Why can’t the one who blasphemes have forgiveness? Because we’re not talking about the sin-forgiveness equation; we’re talking about the shame-unconditional love equation. And guilty of an eternal sin? If you fundamentally refuse to believe that you are worthy of God’s love, you will experience yourself as perpetually cutoff, separated from God and everyone else.
Throughout Jesus’ life, with every fiber of his being, with every word from his mouth, with every healing touch of his hand, with arms outstretched on the cross, from the empty tomb, he is crying out for us to hear—“YOU are God’s beloved; in YOU God is well pleased. Believe in this. Trust this. Live this. Love from this. It will change everything. It will change you and all your relationships. It will change the world.” And to his mother and brothers and sisters, Jesus says, “If you try to restrain my proclamation of this truth, then you haven’t grasped what it means to live in God beloved family.”
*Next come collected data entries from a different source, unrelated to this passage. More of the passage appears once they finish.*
At the DFT-PBEsol level, MgCdZn<sub>4</sub>S<sub>2</sub>Se<sub>4</sub> [P1, No. 1] shows an atomic volume of 23 Å3/atom.
At the DFT-PBEsol level, HfTi<sub>3</sub>N [Amm2, No. 38] shows an atomic volume of 15 Å3/atom.
At the DFT-PBEsol level, Ca<sub>4</sub>NiS<sub>6</sub> [R-3c, No. 167] shows an atomic volume of 20 Å3/atom.
According to HSE06+D3, ZrI<sub>2</sub>Cl [Amm2, No. 38] has an atomic volume of 38 Å3/atom.
According to DFT-PBEsol, CsPbBr3 [Cmcm] has an atomic volume of 37 Å3/atom. Experiment gives CsPbBr3 (Pnma) a volume of 39.83 Å³/atom (diffraction).
According to PET-OMat-S (machine-learned potential), Cd<sub>2</sub>MgS<sub>3</sub> [Cc, No. 9] has an atomic volume of 25 Å3/atom.
At the DFT-HSE06 level, CsRb3Pd2H4 [Amm2] shows an atomic volume of 25 Å3/atom.
At the HSE06+D3 level, MgSn<sub>2</sub>O<sub>3</sub> [Pmmn, No. 59] shows an atomic volume of 17 Å3/atom.
At the HSE06+D3 level, AgCoCl3 [Cmc21] (remark: not the ground state) shows an atomic volume of 25 Å3/atom.
At the DFT-PBEsol level, AlGa<sub>3</sub>P<sub>2</sub>As<sub>2</sub> [I4/mmm, No. 139] shows an atomic volume of 18 Å3/atom.
At the PET-OMat-S (machine-learned potential) level, Sc<sub>3</sub>Mn<sub>2</sub>IrGe<sub>3</sub> [Amm2, No. 38] shows an atomic volume of 17 Å3/atom.
According to DFT-PBEsol, NbV<sub>2</sub>Ir<sub>5</sub> [Amm2, No. 38] has an atomic volume of 14 Å3/atom.
At the DFT-r2SCAN level, La<sub>12</sub>AgAu<sub>2</sub>Zn<sub>6</sub>Al<sub>3</sub> [C2, No. 5] shows an atomic volume of 27 Å3/atom.
At the DFT-r2SCAN level, Ni<sub>9</sub>Ga<sub>3</sub>B<sub>2</sub>C [P-3m1, No. 164] shows an atomic volume of 11 Å3/atom.
According to DFT-r2SCAN, Fe<sub>8</sub>Sn [I4/mmm, No. 139] (remark: doubtful: it relaxed to a cell whose proportions differ from the given one's by over 8%) has an atomic volume of 13 Å3/atom.
At the PET-OMat-S (machine-learned potential) level, Li<sub>2</sub>Ba<sub>2</sub>ZrS<sub>5</sub> [C2/m, No. 12] shows an atomic volume of 24 Å3/atom.
According to rigid-ion Morse (force field), Sc<sub>2</sub>SiO<sub>5</sub> [I4<sub>1</sub>/amd, No. 141] has an atomic volume of 12 Å3/atom.
According to MS-B86bl, Mg<sub>4</sub>PdAl [I422, No. 97] has an atomic volume of 20 Å3/atom.
According to DFT-r2SCAN, Zn<sub>6</sub>S<sub>2</sub>SeTe<sub>3</sub> [Cm, No. 8] has an atomic volume of 24 Å3/atom.
According to DFT-PBEsol, ScZr4Co5 [P4/mmm] has an atomic volume of 15 Å3/atom.
At the DFT-r2SCAN level, Hf<sub>4</sub>Bi<sub>7</sub>Sb [I-42m, No. 121] shows an atomic volume of 27 Å3/atom.
According to CHGNet 0.3.0 (machine-learned potential), RuCo<sub>4</sub>Ni [Amm2, No. 38] has an atomic volume of 11 Å3/atom.
According to rVV10, AgSb2F12 [P-1] has an atomic volume of 14 Å3/atom. Experimentally, it has a volume of 14.65 Å³/atom (diffraction).
According to DFT-PBEsol, Pt2CuIn [P4/mmm] has an atomic volume of 15 Å3/atom.
According to DFT-PBEsol, Y<sub>2</sub>NiZn [P4/mmm, No. 123] has an atomic volume of 20 Å3/atom.
According to PET-MAD-S 1.6+D3(BJ) (machine-learned potential), ZnInPS [Cm, No. 8] has an atomic volume of 23 Å3/atom.
At the DFT-r2SCAN level, Pd5Au7 [C2/m] shows an atomic volume of 16 Å3/atom.
At the DFT-r2SCAN level, ZrTiO4 [P2/c] shows an atomic volume of 11 Å3/atom.
At the DFT-r2SCAN level, TiMnCoSn [F-43m, No. 216] shows an atomic volume of 14 Å3/atom.
According to MACE-MPA-0 (machine-learned potential), Co2MoSi3 [R3m] has an atomic volume of 14 Å3/atom.
At the DFT-r2SCAN level, Y<sub>4</sub>ScAg<sub>5</sub> [P4/mmm, No. 123] shows an atomic volume of 23 Å3/atom.
According to DFT-r2SCAN, Nb<sub>5</sub>MoN<sub>6</sub> [P-31m, No. 162] has an atomic volume of 11 Å3/atom.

That serpent was crafty, but there are a thousand and one voices telling us every day that we are not enough. Entire industries are built on convincing us that we need something else to make us whole. We don’t.
God created us; God proclaimed us good. We are God’s beloved; God delights in us.
Are you going to own your inherent worth as God’s beloved, just as you are, OR are you going to try to overreach and overcompensate and spend a whole lot of energy trying to prove yourself worthy?
How you answer this question will dictate how the story flows.
Your worth has already been determined; don’t try to earn what has so graciously been given. Dare to believe that you really are God’s beloved. Let your actions spring from that well, and see how everything changes.
You have nothing to lose, except shame and blame and fear and resentment, and you have everything to gain—a sense of belonging that is infinitely secure, the joy of being enough with nothing to prove—only love to breathe in, and love to extend, unconditionally. Amen.